Thanks Chuck, I see where I made my mistake in back calculating (delta s) from
(delta m).  The 1997 UBC elastic deflection (delta s) limitation is
essentially  the same as in the 1994 UBC as I would expect, except it seems
that the allowable deflection for bearing walls without plywood sheathing is
now greater.

Structure with period less than 0.7 seconds:

1994 UBC:  deflection = 0.005H max.  
                   0.04/8 = 0.005H using Rw = 8 
                   0.04/6 = 0.0067H, must limit deflection to 0.005H when us
Rw = 6

1997 UBC:   deflection = 0.025H max
                   (delta m) = 0.7 R (delta s) 
                    Rw = 5.5    
                   (delta s) = 0.025H / (0.7)(5.5)(1.4 conversion factor) =
0.0046 H

                     Rw = 4.5
                    (delta s) = 0.025H / (0.7)(4.5)(1.4 conversion factor) =
0.0057 H

I agree that there is nothing magical about the drift limit of 0.025H or
0.005H, and both are just a reasonable limit for determining shear wall
deflections.  Mr.
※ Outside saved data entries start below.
According to PET-MAD-S 1.6 (machine-learned potential), Li<sub>2</sub>CuAs in Cmcm has a K<sub>0</sub> of 42 GPa. According to GGA-PBEsol, the (0001) TiCo<sub>3</sub> surface in R-3m (6.1 Å slab) has an average DOS within approximately ±0.2 eV of the Fermi level of 1.131 states/eV per atom, a near-E<sub>F</sub> spin polarization of -53.74 % and a largest atomic spin magnetic moment of 1.278 μ_B. According to rVV10, MgB<sub>2</sub>F<sub>8</sub> in C2/m has an E<sub>f</sub> of -3.13 eV/atom. According to r2SCAN+D3(BJ), the (010) CdZn<sub>4</sub>S<sub>3</sub>Te<sub>2</sub> surface in Imm2 (6.1 Å slab) has an ionization energy of 4.99 eV. At the MACE-MPA-0 (machine-learned potential) level, substitutional Na on the Li site (Na<sub>Li</sub>) in LiPbBr<sub>3</sub> in P2<sub>1</sub>/m (1-in-6 replacement) shows a ΔE<sub>sub</sub> of 0.07 eV. At the GGA-PBEsol level, Rh substituting for Co (site 5 of 6) in Ru3Co6Cu5 in P3m1 (16.7% Rh) (remark: doubtful) shows an average DOS within approximately ±0.4 eV of the Fermi level of 0.998 states/eV per atom, a near-E<sub>F</sub> spin polarization of -18.84 %, a total spin moment m<sub>s</sub> of the cell of 5.723 μ_B and a largest atomic spin magnetic moment of 1.747 μ_B. At the GGA-PBEsol level, Ge substituting for P (site 2 of 2) in Cu3P2O8 in R3 (1 in 4) (remark: not the ground state) shows a theoretical max. energy gap near E<sub>F</sub> of 1.940 eV and a theoretical gap between the highest occupied and lowest unoccupied levels of 0.307 eV. According to SCAN, neutral Ga on the Zr site (Ga<sub>Zr</sub>) in LiZrPtGa in F-43m (32-atom supercell, elemental reference states) (remark: doubtful: it includes the strain energy of another functional's geometry) has a formation energy E<sub>f</sub> of 2.32 eV. According to r2SCAN+rVV10, Pd substituting for Au in CaMg2Au2 in P2/m (1 in 12) has an average DOS within approximately ±0.4 eV of the Fermi level of 0.422 states/eV per atom. At the PET-OMAD-S (machine-learned potential) level, the (001) HfNbSn surface in I4/mmm (22.7 Å slab) shows a surface energy σ of 1.03 J/m². According to OFR2, substitutional P on the C site (P<sub>C</sub>) in Sc<sub>3</sub>InC in R-3m (1-in-7 replacement) (remark: doubtful: it includes the strain energy of another functional's geometry) has a ΔE<sub>sub</sub> of -0.11 eV. At the WC level, the (001) surface of MoCr in Fd-3m (12.0 Å film) (remark: doubtful: it includes the strain energy of another functional's geometry) shows a surface energy σ of 3.50 J/m². At the r²SCAN level, a neutral O-site vacancy (V<sub>O</sub>) (site 1 of 3) in CaCoS<sub>2</sub>O<sub>8</sub> in C2/m (36-atom simulation cell) shows a theoretical max. energy gap near E<sub>F</sub> of 1.474 eV and a theoretical gap between the highest occupied and lowest unoccupied levels of 1.474 eV. At the LDA level, the (10-10) Y<sub>3</sub>CBi surface in P6<sub>3</sub>/mmc (17.5 Å slab) (remark: doubtful: it includes the strain energy of another functional's geometry) shows a surface energy σ of 0.81 J/m². At the PET-OMat-S (machine-learned potential) level, Pb substituting for As in Pd7CuAs2 in I4/mmm (1 in 6) shows a ΔE<sub>sub</sub> of 1.02 eV. According to GW (G₀W₀@r2SCAN), a neutral Cd-on-Te antisite in MgCd7Se6Te2 in C2 (32-atom cell) has a theoretical max. energy gap near E<sub>F</sub> of 1.376 eV and a theoretical gap between the highest occupied and lowest unoccupied levels of 1.376 eV. At the r2SCAN-L level, substitutional Pd on the Ge site (Pd<sub>Ge</sub>) in Heusler MnCo<sub>2</sub>Ge (1-in-8 replacement) shows an average DOS within approximately ±0.4 eV of the Fermi level of 0.511 states/eV per atom, a near-E<sub>F</sub> spin polarization of 39.89 %, a total spin moment m<sub>s</sub> of the cell of 37.84 μ_B and a largest atomic spin magnetic moment of 3.111 μ_B. According to r2SCAN-L, the (10-10) surface of Au5Cu in P-62m (17.0 Å film) (remark: doubtful: it includes the strain energy of another functional's geometry) has a surface energy σ of 0.91 J/m². At the HSE06 level, substitutional P on the As site (P<sub>As</sub>) in Sr<sub>2</sub>CaNAs in Imma (1-in-8 replacement) shows a unit cell dimension a of 7.159 Å, a lattice parameter b of 9.442 Å, a cell length c of 7.242 Å, a doped-site bond distance d<sub>avg</sub>, averaged over the 11 nearest neighbours of 3.447 Å and a change in average atomic volume of -0.348 %. According to GGA-PBEsol, the (100) surface of SrMgZnGa2 in I-4m2 (8.7 Å film) has an average DOS within approximately ±0.2 eV of the Fermi level of 0.504 states/eV per atom. At the GGA-PBEsol level, a neutral Rb-site vacancy (V<sub>Rb</sub>) in RbScIn<sub>2</sub>Cl<sub>6</sub> in R3 (40-atom simulation cell) shows a total spin moment m<sub>s</sub> of the cell of 1 μ_B and a largest atomic spin magnetic moment of 0.345 μ_B. At the r²SCAN level, a neutral Ru-on-Fe antisite in ScRuFe2C in P4/mmm (30-atom cell) shows a mean outward relaxation of the nearest neighbours around the defect of 0.087 Å and a largest displacement of a host atom of 0.087 Å. According to HSEsol, a (100) film of In2Te (about 9 Å thick, with Au for the outermost In) has an average DOS within approximately ±0.2 eV of the Fermi level of 0.464 states/eV per atom. According to GGA-PBEsol, a neutral germanium vacancy defect in orthorhombic Cu2 Ge1 S2 Te2 Zn1 in Fmm2, no. 42 (32-atom simulation cell) has an average DOS within approximately ±0.4 eV of the Fermi level of 0.360 states/eV per atom.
Simulation summary

Compound; Case; Method; Remark; Result
Pt + Pb system (two neutral atoms in free space); lowest electronic state found, relative to the separate atoms; scalar-relativistic PBE0; "not checked against measurements; lacks spin-orbit coupling, which matters here"; "two-body interaction energy at 1.2 Å separation 160.0 eV; two-body interaction energy at 1.3 Å separation 103.7 eV; two-body interaction energy at 1.4 Å separation 67.06 eV; two-body interaction energy at 1.5 Å separation 42.39 eV; two-body interaction energy at 1.6 Å separation 25.55 eV; two-body interaction energy at 1.8 Å separation 7.290 eV"
K + Ti system (two neutral atoms in free space); lowest electronic state found, relative to the separate atoms; scalar-relativistic Hartree-Fock; not checked against measurements; "two-body interaction energy at 1.8 Å separation 6.826 eV; two-body interaction energy at 2 Å separation 4.144 eV; two-body interaction energy at 2.2 Å separation 2.801 eV; two-body interaction energy at 2.4 Å separation 2.063 eV; two-body interaction energy at 2.6 Å separation 1.602 eV; two-body interaction energy at 2.8 Å separation 1.145 eV"
S + La system (two neutral atoms in free space); lowest electronic state found, relative to the separate atoms; scalar-relativistic Hartree-Fock; not checked against measurements; "two-body interaction energy at 0.6 Å separation 919.2 eV; two-body interaction energy at 0.7 Å separation 555.5 eV; two-body interaction energy at 0.8 Å separation 360.4 eV; two-body interaction energy at 0.9 Å separation 245.9 eV; two-body interaction energy at 1 Å separation 169.4 eV; two-body interaction energy at 1.1 Å separation 116.3 eV"
an isolated pair of neutral K and Ni atoms; lowest electronic state found, relative to the separate atoms; scalar-relativistic PBE0; not checked against measurements; "two-body interaction energy at 1.8 Å separation 1.184 eV; two-body interaction energy at 2 Å separation 0.239 eV; two-body interaction energy at 2.2 Å separation -0.599 eV"
Li + Cr system (two neutral atoms in free space); lowest electronic state found, relative to the separate atoms; scalar-relativistic MP2; "not checked against measurements; less sure, as one determinant describes the pair poorly"; "two-body interaction energy at 1.4 Å separation 4.391 eV; two-body interaction energy at 1.5 Å separation 3.138 eV; two-body interaction energy at 1.6 Å separation 2.202 eV; two-body interaction energy at 1.8 Å separation 0.924 eV; two-body interaction energy at 2 Å separation 0.158 eV; two-body interaction energy at 2.2 Å separation -0.276 eV"
Mn + As system (two neutral atoms in free space); lowest electronic state found, relative to the separate atoms; scalar-relativistic ωB97M-V; not checked against measurements; "two-body interaction energy at 2 Å separation -0.137 eV; two-body interaction energy at 2.2 Å separation -0.693 eV"
an isolated pair of neutral Ba and La atoms; lowest electronic state found, relative to the separate atoms; scalar-relativistic ωB97M-V; not checked against measurements; "two-body interaction energy at 2.4 Å separation 1.322 eV; two-body interaction energy at 2.6 Å separation 0.189 eV; two-body interaction energy at 2.8 Å separation -0.160 eV"
Sn + Sn system (two neutral atoms in free space); lowest electronic state found, relative to the separate atoms; scalar-relativistic r2SCAN; not checked against measurements; "two-body interaction energy at 1.4 Å separation 47.98 eV; two-body interaction energy at 1.5 Å separation 31.00 eV; two-body interaction energy at 1.6 Å separation 19.87 eV; two-body interaction energy at 1.8 Å separation 7.523 eV; two-body interaction energy at 2 Å separation 1.984 eV; two-body interaction energy at 2.2 Å separation -0.759 eV"
S + I system (two neutral atoms in free space); lowest electronic state found, relative to the separate atoms; scalar-relativistic PBE0; not checked against measurements; "two-body interaction energy at 0.25 Å separation 8866.0 eV; two-body interaction energy at 0.3 Å separation 5917.0 eV; two-body interaction energy at 0.35 Å separation 4024.7 eV; two-body interaction energy at 0.4 Å separation 2824.3 eV; two-body interaction energy at 0.45 Å separation 2052.8 eV; two-body interaction energy at 0.5 Å separation 1539.0 eV"
an isolated pair of neutral Be and Cr atoms; lowest electronic state found, relative to the separate atoms; scalar-relativistic Hartree-Fock; not checked against measurements; "two-body interaction energy at 0.7 Å separation 88.83 eV; two-body interaction energy at 0.8 Å separation 53.89 eV; two-body interaction energy at 0.9 Å separation 34.07 eV; two-body interaction energy at 1 Å separation 23.07 eV; two-body interaction energy at 1.1 Å separation 16.49 eV; two-body interaction energy at 1.2 Å separation 11.96 eV"
Si + Rb system (two neutral atoms in free space); lowest electronic state found, relative to the separate atoms; scalar-relativistic ωB97M-V; not checked against measurements; "two-body interaction energy at 0.5 Å separation 1072.9 eV; two-body interaction energy at 0.6 Å separation 606.0 eV; two-body interaction energy at 0.7 Å separation 365.9 eV; two-body interaction energy at 0.8 Å separation 237.8 eV; two-body interaction energy at 0.9 Å separation 162.4 eV; two-body interaction energy at 1 Å separation 112.7 eV"
K + K system (two neutral atoms in free space); lowest electronic state found, relative to the separate atoms; scalar-relativistic LDA; not checked against measurements; "two-body interaction energy at 1.8 Å separation 6.393 eV; two-body interaction energy at 2 Å separation 3.165 eV; two-body interaction energy at 2.2 Å separation 1.549 eV; two-body interaction energy at 2.4 Å separation 0.702 eV; two-body interaction energy at 2.6 Å separation 0.207 eV; two-body interaction energy at 2.8 Å separation -0.119 eV"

Ed Diekmann's proposed method (assuming construction and
wall heights are all the same) of wall length x capacity (number of nails per
wall) appears similar to how I understand one method of shear distribution was
used years ago for walls on a given floor .  Add up the total length of all
walls on a given floor level in a given direction, divide by the story shear
to determine the shear on a pounds/foot basis.  If the shear was less than
180plf or 175plf, then stucco or gypboard were considered to be adequate to
handle all the shear at that time.  No check for overturning and holdowns
since forces were considered to be so low.  In this case the nailing is the
same for all walls, which I assume could vary using the (wall length x
capacity) proposed method.

What I am not sure about is how you would distribute the stiffness based upon
the number of nails.  The more nails you add, the more load the wall takes,
but does the average nail stress remain the same as for a shorter wall which
takes less load.  When we use the tributary area method, all walls along a
given wall line are often designed having the same average force per foot of
wall length, therefore the individual nail slip would be the same between
walls.  I would think by the proposed capacity method that you are
distributing the story shear based upon wall bending and shear deflection
which incorporate wall length, igoring nail slip and holdown deflection.   Is
the proposed method (using stiffness from number of nails) actually to
distribute forces between parallel wall lines instead of to individual walls
along a given wall line. 

Ignoring the deflection of holdowns, I think some redistribution of forces
between parallel wall lines needs to be considered, especially if there are
longer walls on one wall line as compared to the adjacent wall line.  But this
redistribution of forces has to be by a simple method in order for engineers
to incorporate this in their design practice.

Thanks Again,

Michael Cochran